:: WHAT TO WORK ON ::
List all the key applications that, according to the thread on exposing the const address space via device_global, have been identified as benefiting from the patch.

:: EXCERPTED TEXT ::
================
[sycl][cuda][hip] Expose const addrsp via device_global<T, decltype(properties{device_constant})> #16001

JackAKirk · 2024-11-06T15:32:36Z

Map cuda/hip const addrspace device global variable (__constant__) to device_global<T, decltype(properties{device_constant})>

Nvidia GPUs have a dedicated constant memory cache which can be a lot faster in some cases for constant global device variables ("constant cuda symbols"). CUDA programmers access this cache via global variables marked __constant__
AMD GPUs do not have a dedicated constant memory cache (as far as I am aware). However the HIP programming model does support __constant__. As well as supporting the constant cache in the Nvidia case, when AMD GPUs are the target the macro can be used as a compiler hint for other optimizations such as using SGPRs (scalar registers) instead of VGPRs (vector registers).

This patch switches on these optimizations for cuda/hip backends of dpc++.

This is a natural translation that allows the complete support of device_global features under the constraint that programmers cannot update the device_global<T, decltype(properties{device_constant})> in kernel code (matching __constant__ semantics in cuda/hip), whilst still allowing them to update this constant global variable via queue::memcpy(const device_global), which maps naturally to how CUDA APIs allows programmers to update __constant__ device symbols via the host.

Key applications that have been identified will benefit from this:

Kokkos (general)
Blender
NWCHEMEX aka Exachem

Fixes #5827
Fixes #4278

Signed-off-by: JackAKirk <[email protected]>

Naghasan · 2024-12-10T17:25:51Z

sycl/include/sycl/ext/oneapi/device_global/device_global.hpp

+  template <typename propertyT> static constexpr auto get_property() {         \
+    return property_list_t::template get_property<propertyT>();                \
+  }
+
 template <typename T, typename... Props>
 class
 #ifdef __SYCL_DEVICE_ONLY__
    [[__sycl_detail__::global_variable_allowed, __sycl_detail__::device_global,


I was wondering if device_global should take an optional argument to select the address space instead of a new device_constant. If we do, you could use some meta-programming to select the address space here, that could limit the impact on the headers.
================
:: INPUT DATA ::
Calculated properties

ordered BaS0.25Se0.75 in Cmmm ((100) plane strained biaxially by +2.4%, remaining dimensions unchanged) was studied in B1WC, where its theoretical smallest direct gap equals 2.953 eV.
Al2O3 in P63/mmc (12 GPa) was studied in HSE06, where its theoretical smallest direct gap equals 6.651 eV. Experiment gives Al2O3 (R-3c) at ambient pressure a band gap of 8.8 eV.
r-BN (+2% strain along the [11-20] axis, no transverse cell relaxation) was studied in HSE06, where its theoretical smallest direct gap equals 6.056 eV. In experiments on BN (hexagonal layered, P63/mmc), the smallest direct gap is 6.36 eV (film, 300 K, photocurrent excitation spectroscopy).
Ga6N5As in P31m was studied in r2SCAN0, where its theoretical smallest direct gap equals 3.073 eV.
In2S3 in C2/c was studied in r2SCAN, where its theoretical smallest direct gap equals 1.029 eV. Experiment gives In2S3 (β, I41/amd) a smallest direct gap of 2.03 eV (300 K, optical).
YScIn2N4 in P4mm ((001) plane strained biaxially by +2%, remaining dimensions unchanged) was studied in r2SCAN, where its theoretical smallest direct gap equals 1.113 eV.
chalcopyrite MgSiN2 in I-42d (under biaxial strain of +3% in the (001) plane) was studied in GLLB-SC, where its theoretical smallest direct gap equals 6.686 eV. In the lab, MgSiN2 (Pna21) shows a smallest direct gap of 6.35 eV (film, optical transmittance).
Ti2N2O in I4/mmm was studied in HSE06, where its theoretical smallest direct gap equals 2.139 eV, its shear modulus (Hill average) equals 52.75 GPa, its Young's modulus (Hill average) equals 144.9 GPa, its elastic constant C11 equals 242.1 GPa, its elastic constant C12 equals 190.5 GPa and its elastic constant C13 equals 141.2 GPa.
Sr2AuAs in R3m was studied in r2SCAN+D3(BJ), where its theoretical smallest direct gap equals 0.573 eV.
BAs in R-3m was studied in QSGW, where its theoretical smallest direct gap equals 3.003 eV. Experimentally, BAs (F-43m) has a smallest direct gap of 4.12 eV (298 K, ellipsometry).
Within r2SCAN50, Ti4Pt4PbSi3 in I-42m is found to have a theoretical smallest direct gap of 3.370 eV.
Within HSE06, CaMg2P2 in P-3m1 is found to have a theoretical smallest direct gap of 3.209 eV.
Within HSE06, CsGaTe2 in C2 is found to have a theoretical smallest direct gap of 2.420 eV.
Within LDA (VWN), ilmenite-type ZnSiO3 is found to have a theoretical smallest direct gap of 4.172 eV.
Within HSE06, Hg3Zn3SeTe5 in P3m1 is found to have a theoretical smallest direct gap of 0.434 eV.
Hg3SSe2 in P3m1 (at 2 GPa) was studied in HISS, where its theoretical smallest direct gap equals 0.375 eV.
================
:: OUTPUT ::
The key applications are Kokkos (general), Blender, and NWCHEMEX aka Exachem.